Being more independent in her work life was a large factor in Hasan’s choice to open her own practice “The reason I did this was to keep my own schedule,” she said, but she’s not walking her path alone. Her husband’s support has been critical through the process, she said, and she has leaned on her network of professional support as well.
She advised women looking to take the step into entrepreneurship to find a community to lean on, “whether it’s through peers or the business community,” Hasan said.
March marked the end of Martinez’s first year as an insurance agent with State Farm. The luncheon was her third event with the chamber, and she’d found a community that greeted her with open arms.
“Everyone’s really welcoming,” she said. “Everyone wants to help each other in one way or another.”
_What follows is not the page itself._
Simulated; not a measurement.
{"fragment": "CH2C", "formula": "C2H2", "face": "RhAl(110)", "about": "Part of a network of reactions for the thermal atomic layer deposition of RhAl on itself. The slab was cut from the crystal at rev-vdW-DF2's lattice (a = 2.990 Å), and is 6.4 Å thick, with its lowest 50% of atoms held and Al and Rh outermost. In rev-vdW-DF2 it had the lowest surface energy of 8 endings of 5 low-index faces that aren't polar, each in its smallest cell, at chemical potentials midway between those of the film's equilibria with its two neighbouring solids. In rev-vdW-DF2's tests of this slab with Cl, CO and an adatom, a finer k-mesh than the energies' moved an energy of adsorption by up to 0.04 eV (2.3%), a wider cell (where the site was the same) by 0.009 eV (0.5%), and more held layers by 0.06 eV (3.7%), where the percentages are of those energies' mean size.", "method": "Plane-wave PAW DFT. rev-vdW-DF2 made the structures and vibrations, from starts that learned potentials proposed, and r²SCAN+rVV10, optB88-vdW and RPBE are single points on those structures. optB88-vdW is close kin to rev-vdW-DF2, so their agreement shows little, and RPBE has no dispersion, so it binds large fragments too weakly. A star marks what is adsorbed. Each fragment is alone in its cell on a clean face, where a film that grows is crowded and rough. Energies are electronic, with no zero-point energy unless they say so. The slab is Al32Rh32, with its lowest 32 atoms held, in a cell of 1.01 nm² by 22.5 Å, with a dipole correction. Its k-mesh is 2×2 shifted for structures and 3×3 for energies, which are extrapolated from a Gaussian smearing of 0.2 eV. Each energy had a search for lower electronic states. rev-vdW-DF2's also tested for a magnet, and the other methods have spin only where it found one. Free molecules and solids were relaxed in rev-vdW-DF2 too, in cells and meshes of their own, and each method has one cutoff for them and the slab. Atoms count as bonded within 1.22 times the sum of their covalent radii plus 0.1 Å, and hollows of different stacking aren't told apart.", "search": "The learned potential PET-MAD relaxed 40 starts, which were made by docking it at random sites. It then tried 16 changes to the lowest. Another learned potential relaxed 96 more starts. DFT relaxed 5 of the proposed structures.", "known_errors": ["Against 9 binding energies of H, O and small molecules on Ru, Rh and Ir, derived from measurements, the mean absolute error was 0.33 eV (29% of the mean size) in rev-vdW-DF2, 0.49 (43%) in r²SCAN+rVV10, 0.33 (29%) in optB88-vdW and 0.29 (25%) in RPBE. In rev-vdW-DF2, all of them were too strong. RPBE's error is mostly that of NH₃ and two alkanes, which it binds too weakly or not at all. In rev-vdW-DF2, 7 differences between them of over 0.2 eV (0.61 on average) were 25% off, and 100% had the right sign. So rev-vdW-DF2 missed our pass mark (0.2 eV and 25%, with differences under 50% off and 85% right in sign). Trends between faces are barely tested. No measured case had a halogen, a precursor or a large ligand, or was on Mo or a compound.", "A random 75 early fragments were searched again, about three times as hard and from another seed. In rev-vdW-DF2 that found a state over 0.1 eV lower (3% of a mean formation energy) in 6 of them, by at most 0.8 eV. The larger ones among them had had about 50 to 65 starts on PET-MAD, where later ones have 112."], "formation_energy_eV": {"reaction": "2 CH4(g) → CH2C* + 3 H2(g)", "rev-vdW-DF2": 2.64, "r²SCAN+rVV10": 2.91, "optB88-vdW": 2.64, "RPBE": 3.36, "range": "0.72 eV, 25% of their mean size (0.27 eV without RPBE)", "signs": "agree"}, "in_rev-vdW-DF2": {"bonded": "C to 1 Al and 2 Rh; C to 1 Rh", "bonds_to_the_slab_Å": {"C1–Al(s)": [1.96], "C1–Rh(s)": [2.08, 2.16], "C2–Rh(s)": [2.33]}, "own_bonds_Å": {"C1–C2": 1.39, "C2–H3": 1.1, "C2–H4": 1.1}, "bader_charge_e": -0.88, "bader_charges_e": {"C1": -0.85, "C2": -0.1, "H3": 0.04, "H4": 0.03}, "work_function_eV": {"clean": 5.05, "with_it": 4.88}, "d_band_centre_of_the_bonded_atoms_when_clean_eV": -1.61, "largest_move_of_a_slab_atom_Å": 0.24, "wavenumbers_cm-1": "171 216 339 412 440 629 877 967 1292 1440 2973 3044", "poses_and_their_eV_above_it_on_the_structures_mesh": [["C to 1 Al and 2 Rh; C to 1 Rh", 0.0], ["C to 1 Al and 2 Rh", 0.06], ["C to 2 Rh; C to 1 Rh", 0.3], ["C to 2 Al and 1 Rh; C to 1 Rh", 0.38], ["C to 2 Al and 1 Rh", 0.47]], "structure_Å": "C1 0.00 0.00 1.22; C2 -1.01 -0.27 2.13; H3 -1.00 -1.19 2.72; H4 -1.64 0.53 2.56; Al(s) 1.30 -0.96 0.12; Rh(s) 0.14 1.59 -0.10; Rh(s) -1.54 -0.75 -0.09"}, "run_times": ["a search for a fragment's poses with the learned potential PET-MAD (68 atoms): 75 s on 16 vCPUs (AMD EPYC).", "relaxations with a learned potential, and not DFT (68 atoms): 8 s on one shared H100.", "rev-vdW-DF2 relaxation of a slab, 6 runs (64 to 68 atoms): 21 to 108 s each on 16 vCPUs (AMD EPYC).", "rev-vdW-DF2 single point on a slab, with a search for lower electronic states, 4 runs (64 to 68 atoms): 12 to 202 s each on 16 vCPUs (AMD EPYC, Intel Xeon).", "r²SCAN+rVV10 single point on a slab, with a search for lower electronic states, 2 runs (64 to 68 atoms): 55 to 83 s each on 16 vCPUs (AMD EPYC).", "optB88-vdW single point on a slab, with a search for lower electronic states, 2 runs (64 to 68 atoms): 19 to 30 s each on 16 vCPUs (AMD EPYC).", "RPBE single point on a slab, with a search for lower electronic states, 2 runs (64 to 68 atoms): 16 to 27 s each on 16 vCPUs (AMD EPYC, Intel Xeon).", "rev-vdW-DF2 force constants of an adsorbate by finite differences in the DFT code (68 atoms): 219 s on 16 vCPUs (AMD EPYC)."]}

Like Redmond, Martinez noted she works in a male-dominated field. Building her network at these women-focused events has introduced her to other female agents and women in similarly male-dominated businesses, she said.
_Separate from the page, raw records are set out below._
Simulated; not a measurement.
{"formula": "CaYMo2O8", "space_group": "I-4", "property": "band gap", "method": {"name": "HSE06, without phonons or spin–orbit coupling", "program": "dft", "known_error": "In our one test on a magnet of a 4d or 5d metal HSE06's gap was about 2 eV wider than the measured one, and in 44 magnetic insulators of 3d metals it missed by 0.7 eV on average."}, "notes": ["Those differ slightly, which adds to the error of any difference between the runs, and can by itself fail a check.", "Whether the gap is direct is judged in the zone of the magnetic cell, which is twice as large as the crystal's primitive cell and folds its bands.", "An atomic sphere holds only a third to three quarters of a 4d or 5d ion's spin.", "The remaining notes are on the crystal's structure and ground state.", "The gap in r²SCAN+U may be too narrow, but a U on Mo or W can also open a gap in a crystal that is really a metal.", "r²SCAN+U can choose the wrong magnetic order, or give one to a crystal that really has none.", "A U can give moments to a compound with one d electron that really has none, as it does the metal SrVO₃, and VO₂, whose ions really pair."], "caution": "Some of these results are doubtful; see the notes after them.", "values": {"band_gap_eV": 1.6, "gap_type": "indirect, but nearly direct", "least_direct_gap_eV": 1.62, "sizes_of_the_largest_moments_within_atomic_spheres_μB": {"Mo": 0.45}}, "structure": {"cell": {"a": 5.195, "c": 11.231}, "sites": [["Ca", "2a", 0, 0, 0], ["Y", "2c", 0, 0.5, 0.25], ["Mo", "2b", 0, 0, 0.5], ["Mo", "2d", 0, 0.5, 0.75], ["O", "8g", 0.1589, 0.2414, 0.4148], ["O", "8g", 0.1729, 0.7568, 0.8311]], "relaxed_in": "r²SCAN+U (U = 2.7 eV on Mo)", "starting_structure": "a calculated one from the Alexandria database"}, "ground_state": {"method": "r²SCAN+U", "program": "dft", "energy_above_hull_meV_per_atom": 28, "band_gap_eV": 1.25, "magnetic_order": "antiferromagnetic"}, "notes_on_the_results": {"notes": ["HSE06 can hold up moments and open a false gap in a compound of a 4d or 5d metal that is really a metal, as many ruthenates and molybdates are."]}, "run_times": {"this_property": ["HSE06 single point with band energies (24 atoms, 24 k-points, bands at 5 k-points, spin-polarised): 1.9 min on 16 vCPUs (AMD EPYC).", "PBEsol+U single point, 2 runs (24 atoms, 12 k-points, spin-polarised): 18 to 19 s each on 4 vCPUs (AMD EPYC).", "PBEsol+U search for the lowest filling of the orbitals (24 atoms, 12 k-points, spin-polarised, light settings): 81 s on 4 vCPUs (AMD EPYC).", "HSE06 single point with band energies (24 atoms, 24 k-points, bands at 5 k-points, spin-polarised): 7.4 min on 16 vCPUs (AMD EPYC).", "Together these used 2.6 vCPU-hours."]}}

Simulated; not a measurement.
{"formula": "Zr6Ge2Si", "space_group": "P-62m", "property": "Bader charges", "method": {"name": "r²SCAN, with Bader's analysis of the density", "program": "our DFT code", "known_error": "In our tests on over 100 crystals, our DFT code's and VASP's mean charges of an element differed by 0.01 e in the median, and by about 0.3 e at most, in perchlorates, where our DFT code's match a calculation with all the electrons."}, "notes": ["Sites are numbered by element in the order of the structure's list, and are given only where an element's atoms differ by 0.05 e or more.", "A Bader charge is not an oxidation state: in a salt it's usually smaller, and in an alloy it also counts how the atoms share the space.", "Our own script averages the atoms' charges, and gives any maximum of the density on a bond between two like atoms of a non-metal or metalloid to those atoms.", "Electrons between the atoms, as in an electride, count as an atom's unless the density has a maximum there."], "values": {"mean_charges_e": {"Zr": 1.01, "Ge": -1.91, "Si": -2.26}, "charges_of_unlike_sites_e": {"Zr1": 0.97, "Zr2": 1.06}, "mean_basin_volumes_Å3": {"Zr": 17.5, "Ge": 26.2, "Si": 24.0}}, "structure": {"cell": {"a": 7.413, "c": 3.813}, "sites": [["Zr", "3f", 0.2529, 0, 0], ["Zr", "3g", 0.5973, 0, 0.5], ["Ge", "2c", "1/3", "2/3", 0], ["Si", "1b", 0, 0, 0.5]], "relaxed_in": "r²SCAN", "starting_structure": "a calculated one from the Open Quantum Materials Database"}, "ground_state": {"method": "r²SCAN", "program": "our DFT code", "energy_above_hull_meV_per_atom": 20, "magnetic_order": "none"}, "run_times": {"this_property": ["Our DFT code, r²SCAN single point with Bader charges (9 atoms, 637 k-points): 43 s on 4 vCPUs (AMD EPYC)."]}}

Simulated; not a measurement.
{"formula": "Cs2Na2ZrTe4", "space_group": "C222", "property": "effective masses", "method": {"name": "r²SCAN+rVV10 without spin–orbit coupling or phonons, as the bare bands' conductivity masses, averaged over each edge's carriers at 300 K", "program": "The DFT code and BoltzTraP2 26.3.1", "known_error": "In our tests against HSE06 with spin–orbit coupling, r²SCAN's mean masses were 8% off for the electrons of 12 semiconductors and 13% off for the holes of nine, which were mostly too light."}, "notes": ["A carrier's mass is the harmonic mean over directions.", "The distance to the next band is the least at one k-point, among the states within 0.1 eV of the edge.", "Spin–orbit coupling on its heavy atoms can change the masses markedly.", "Coordinates of k are in the reciprocal axes of the conventional cell.", "The remaining notes are on the crystal's structure and ground state.", "The gap in r²SCAN+rVV10 is typically 20 to 30% too narrow, by our tests."], "values": {"electron_mass_mₑ": 2.4, "electron_masses_by_direction_mₑ": {"along a": 1.5, "along b": 2.8, "along c": 4.8}, "electron_density_of_states_mass_mₑ": 2.6, "effective_density_of_conduction_states_at_300_K_per_cm3": 1e+20, "conduction_bottom_at": "zone-boundary point k = (0, 0, 0.5)", "distance_to_the_next_conduction_band_eV": 0.01, "hole_mass_mₑ": 1.0, "hole_masses_by_direction_mₑ": {"along b": 0.73, "along a": 1.1, "along c": 1.3}, "hole_density_of_states_mass_mₑ": 0.97, "effective_density_of_valence_states_at_300_K_per_cm3": 2.4e+19, "valence_top_at": "zone-boundary point k = (0, 0, 0.5)", "distance_to_the_next_valence_band_eV": 0.6}, "structure": {"cell": {"a": 7.18, "b": 15.061, "c": 7.098}, "sites": [["Cs", "4k", 0.25, 0.25, 0.2661], ["Na", "2a", 0, 0, 0], ["Na", "2c", 0.5, 0, 0.5], ["Zr", "2b", 0, 0.5, 0], ["Te", "8l", 0.2187, 0.3901, 0.7816]], "relaxed_in": "r²SCAN+rVV10", "starting_structure": "a calculated one, made by putting other elements into a structure from the Materials Project or the Crystallography Open Database and relaxing it with the learned potential PET-OMat"}, "ground_state": {"method": "r²SCAN+rVV10", "program": "dft", "energy_above_hull_meV_per_atom": 32, "magnetic_order": "none"}, "run_times": {"this_property": ["r²SCAN+rVV10 single point with band energies (9 atoms, 36 k-points, bands at 32 k-points): 49 s on 4 vCPUs (Intel Xeon).", "r²SCAN+rVV10 single point with band energies, 4 runs (9 atoms, 36 k-points): from 33 s to 46 s (both of those: bands at 320 k-points) on 16 vCPUs (Intel Xeon), summing to 2.5 min.", "BoltzTraP2, band interpolation and Boltzmann transport (9 atoms, 5 bands, 377 irreducible k-points): 5 s on 4 vCPUs (AMD EPYC).", "Together these used 44 vCPU-minutes."]}}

“These are the connections that help you build your business,” she said. “It’s good to empower each other.”
Redmond is an account executive with CSI Tech Corp, a tech company in Bloomington on the border of Eden Prairie. She joined the Eden Prairie Chamber of Commerce because it felt like “a good fit” for her company, and for herself.
“I’m in kind of a male-oriented position,” Redmond said. “It’s nice to come into a group of women and be able to tell our stories.”
Her advice to future businesswomen is to “start networking early and often.” Even if a connection doesn’t “cultivate right away,” it can bloom into a partnership later on, she said.